### Directions
a. Using the text on fascism and bonapartism, answer each of these briefly:
(i) How many years did the regime of Primo De Rivera last?
(ii) What was the Comintern leadership's perspective for Italy in 1930?
(iii) With which organization did a minority of the Central Committee of the Italian Communist Party side?
b. According to the text on fascism and bonapartism, what was attacked, burnt down and destroyed by squads organized by the fascists? List every target named.

### Text

%%

The revolutionary upswing was followed by defeat. However the underlying economic crisis that had provoked this movement had not been resolved. The petty bourgeoisie, of the cities and the countryside, was particularly hit and was looking for drastic measures to solve the crisis. It was on this basis that fascism developed as a mass phenomenon. It also fitted in to the needs of the bourgeoisie, which required a battering ram with which to smash the organisations of the working class, to atomise them. Precisely because fascism was a mass phenomenon it was able to gradually root out every form of independent class organisation. The offices of the Trade Unions, of the Communist and Socialist parties, the headquarters of the co-operative movement, the journals of the left, were all attacked, burnt down and destroyed by squads organised by the fascists. The victory of Mussolini represented the total annihilation of the Italian labour movement. The Italian working was to take another twenty years before it recovered from such a disastrous defeat.

The regime of Primo De Rivera did not have the same effect. It lasted for only seven years. Precisely because it was based solely on the forces of state repression it could not sink deep roots into society. And its downfall represented the beginning of a revolutionary movement. The Spanish working class in 1923 had not suffered the same defeat as the Italian working class and therefore still had the forces and the energy to go forward in the 1930s and challenge the Spanish bourgeoisie. This led to the revolutionary movement of 1931-37, which was only defeated after a bloody civil war.

The Stalinist leadership of the Comintern did not understand the difference between fascism and bonapartism and thus made a series of errors. For example, in 1930 their perspective for Italy was one of an imminent revolutionary upsurge of the masses. And on this basis the leadership of the Italian Communist Party was preparing to send many of its cadres back into Italy clandestinely to start rebuilding the party. It was precisely on this question that a minority of the Central Committee of the Italian Communist Party came out in opposition and sided with Trotsky's International Left Opposition. Thus we can see how an understanding of the type of regime one is facing is of fundamental importance as far as the building of a revolutionary party is concerned.

%%

### Data block
%%

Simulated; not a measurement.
{"formula": "Y6C3Te2", "space_group": "C2/m", "property": "magnetic moments under pressure", "method": {"name": "r²SCAN, from cells of slightly less and more volume with the shape and atoms relaxed, at 0 K", "program": "dft", "known_error": "In our tests of r²SCAN on three strongly magnetic metals, the net moment's fall with pressure was within 12% of the measured one in two of them, but three times too small in YFe₂, and in 29 crystals whose d ln m/d ln V was 1 or more, another meta-GGA found no magnetic order in half, and typically differed by a factor of two in the rest."}, "notes": ["The values leave out spin–orbit coupling.", "The remaining notes are on the crystal's structure and ground state.", "r²SCAN can give a metal moments that are too large, or that the real one lacks, and can choose the wrong order."], "structure": {"cell": {"a": 6.49, "b": 11.252, "c": 7.405, "beta": 107.13}, "sites": [["Y", "4i", 0.2708, 0, 0.8187], ["Y", "8j", 0.228, 0.1674, 0.1851], ["C", "2a", 0, 0, 0], ["C", "4g", 0, 0.3297, 0], ["Te", "4h", 0, 0.1658, 0.5]], "relaxed_in": "r²SCAN", "starting_structure": "a calculated one from the Alexandria database"}, "values": {"log_moment_slope_with_log_volume": 1.06, "hydrostatic_bulk_modulus_GPa": 76.4}, "ground_state": {"method": "r²SCAN", "program": "dft", "energy_above_hull_meV_per_atom": 0, "magnetic_order": "ferromagnetic"}, "notes_on_the_results": {"notes": ["With 2% less and more volume (steps of 0.02 in ln V), and the shape and atoms relaxed, in the same magnetic order, the pressure changes by +1.59 and −1.46 GPa, which is a bulk modulus of 76.4 GPa. Each 1% of volume changes a by 0.31%, b by 0.31% and c by 0.38%, and the angles too.", "The integral of the spin density's size, which is 0.13 μB per atom, changes by −2.02% when squeezed and by +2.21% when stretched, so d ln m/d ln V is 1.06. The net moment changes by −0.022 and +0.023 μB per formula unit."]}, "run_times": {"this_property": ["r²SCAN relaxation in a fixed cell, 7 runs (11 atoms, 384 k-points, spin-polarised): from 42 s (3 steps) to 86 s (4 steps) on 16 vCPUs, summing to 7.5 min."]}}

%%

### Problem solutions
a.
(i) Seven years.
(ii) An imminent revolutionary upsurge of the masses.
(iii) Trotsky's International Left Opposition.

b.
- The offices of the Trade Unions
- The offices of the Communist and Socialist parties
- The headquarters of the co-operative movement
- The journals of the left